These details are contained in the Bundeswehr’s 2025 annual report, released on Tuesday. It is the first such briefing presented by the new Armed Forces Commissioner, Henning Otte.
In his assessment, Germany has made noticeable progress since 2022, after Vladimir Putin’s full-scale invasion of Ukraine forced Berlin to radically rethink its approach to defence.
Since 2022, the EU’s largest country has signed contracts for weapons and military equipment worth roughly €200bn. At the same time, the authorities launched a campaign to boost recruitment and established a new permanent brigade in Lithuania to reinforce NATO’s eastern flank.
As Otte noted, the rise in spending is finally beginning to translate into more modern weaponry and improved conditions for service personnel. Yet he described the state of infrastructure as one of the most pressing unresolved problems: over the next two decades, it will require about €67bn in investment.
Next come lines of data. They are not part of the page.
Crystal, Symmetry, Case, Functional, Remark, Result, observed
Tl2Ca3O6, Pbam, -, r2SCAN, -, shear modulus 49.2 GPa; tensile modulus 129 GPa; negative ratio of transverse to axial strain 0.31; calculated density 6.68 g cm⁻³; modulus of hydrostatic compression 112 GPa; elastic anisotropy (universal index) 0.45, -
Ba6ZnCo5Si6O24, P1, -, r2SCAN+U, -, energy separation between the spin-up and spin-down valence band maxima 0.03 eV; energy separation between the spin-up and spin-down conduction band minima 0.00 eV, -
GeSeF, C2/m, -, r2SCAN+rVV10, -, second-order elastic constant C46 -3.7 GPa, -
LaGdTl6, P4/mmm, -, r2SCAN, -, N(E_F) 0.51 per eV per atom, -
La3NiFeS7, P63, -, HSE06, -, theoretical band gap 2.48 eV, -
C6H14Mo2N2O8S4Zn, P2_1, -, r2SCAN+rVV10, -, cell volume per atom 11.1 Å^3/atom, "volume = 11.39 Å³/atom (93 K, diffraction)"
Ba3NbV2O9, Cm, -, r2SCAN+U, -, second-order elastic constant C44 96.9 GPa; second-order elastic constant C55 94.5 GPa; second-order elastic constant C66 105 GPa; second-order elastic constant C15 13.1 GPa; second-order elastic constant C25 -16.0 GPa; second-order elastic constant C35 -0.7 GPa, -
Nb5H4, I4/m, -, r2SCAN, -, ε_2^inter(3 eV) 17; ε_2^inter(5 eV) 10, -
Y4Mg, R-3m, -, r2SCAN, -, absorption cross section per unit volume of a small sphere in water from 400 to 700 nm 21 μm²/μm³; absorption cross section per unit volume of a small sphere in water from 700 to 1350 nm 5.6 μm²/μm³, -
ScHf3Ni4, Pm, -, r2SCAN, -, average interband ε₂ between 800 and 2500 nm 41, -
AgGa2, P-3m1, -, r2SCAN, -, K_0 78 GPa, -
AuSnF, C2, 119Sn Mössbauer spectroscopy, r2SCAN, -, mean IS (vs. CaSnO3 or SnO2) 2.59 mm/s, -
CaLa2Pt4Ge3, P-4m2, -, r2SCAN, -, DOS at E_F with SOC 0.54 per eV per atom, -
Sr2HgSb2, Cmc2_1, -, r2SCAN+rVV10, -, theoretical band gap 0.40 eV, -
C12H18N4O6, P2_1/c, -, r2SCAN+rVV10, -, N 2p orbital occupancy per atom 3.2; occupied N 2p band centre relative to the VBM -3.87 eV, -
Sc3CoIn3Sn2, P-62m, -, r2SCAN, -, logarithmic volume derivative of the magnetic moment 3.59; modulus of hydrostatic compression 74.4 GPa, -
C6H8Br2Cl4N4Pd, C2/c, -, r2SCAN+rVV10, -, Pd 4d orbital occupancy per atom 8.8; occupied Pd 4d band centre relative to the VBM -1.38 eV; C 2p orbital occupancy per atom 2.5; occupied C 2p band centre relative to the VBM -5.73 eV; N 2p orbital occupancy per atom 3.5; occupied N 2p band centre relative to the VBM -6.91 eV, -
CsWBr6, C2/c, -, HSE06, -, maximum absolute local magnetic moment on W (atomic-sphere integration) 0.68 Bohr magnetons, -
TaRu2Au, P4/mmm, -, r2SCAN, -, ε_2^inter(0.5 eV) 22; ε_2^inter(0.75 eV) 29; ε_2^inter(1 eV) 29; ε_2^inter(1.25 eV) 26; ε_2^inter(1.5 eV) 30; ε_2^inter(2 eV) 38, -
Y4GeTe2S, P2/m, -, r2SCAN+rVV10, -, K_0 74 GPa, -
Nb15Ru, Pm-3m, -, r2SCAN, "metallic, and in good metals electrons carry most of the heat", κ_el at 300 K from the Wiedemann–Franz relation 34 W/m-K; K/G 5.41; compressional wave velocity 5.10 km s⁻¹; transverse wave speed c_T 1.96 km s⁻¹; Debye sound velocity v_D 2.23 km s⁻¹; Debye temperature θ_D 255 K; minimum lattice thermal conductivity 0.74 W/m-K, -
Pd8Zn2Al, C2/m, -, r2SCAN, -, Al quadrupolar coupling magnitude 3.83 MHz; frequency of the uppermost Al NQR line 1.07 MHz, -
Tb2Pt7In16, Cmmm, -, r2SCAN, -, ΔH_f -0.66 eV/atom, -
V2Au3, P4/nmm, -, r2SCAN, -, V-3d N(E_F) per eV per V atom 0.90; Au-5d N(E_F) per eV per Au atom 0.078, -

At Blücher Barracks in the capital, doctors first requested the installation of a lift back in 2003 to transport X-ray equipment. It was put into operation only last year. In the northern city of Wilhelmshaven, parts of the Naval Support Command have been closed since 2019 because of mould, Otte added.
In the 1970s-era barracks in the Bavarian town of Pfreimd, home to a tank battalion, “almost all” buildings require renovation. New housing originally scheduled for completion by 2020 will not be ready before 2029, causing “widespread frustration on site.”
At another military facility in North Rhine–Westphalia, there is no lighting in the basement, dirty hot water runs from the taps, and there are too few functioning toilets.
Defence Minister Boris Pistorius has made the modernisation of military infrastructure a priority and has pledged to accelerate the bureaucratic procedures that in the past slowed such work.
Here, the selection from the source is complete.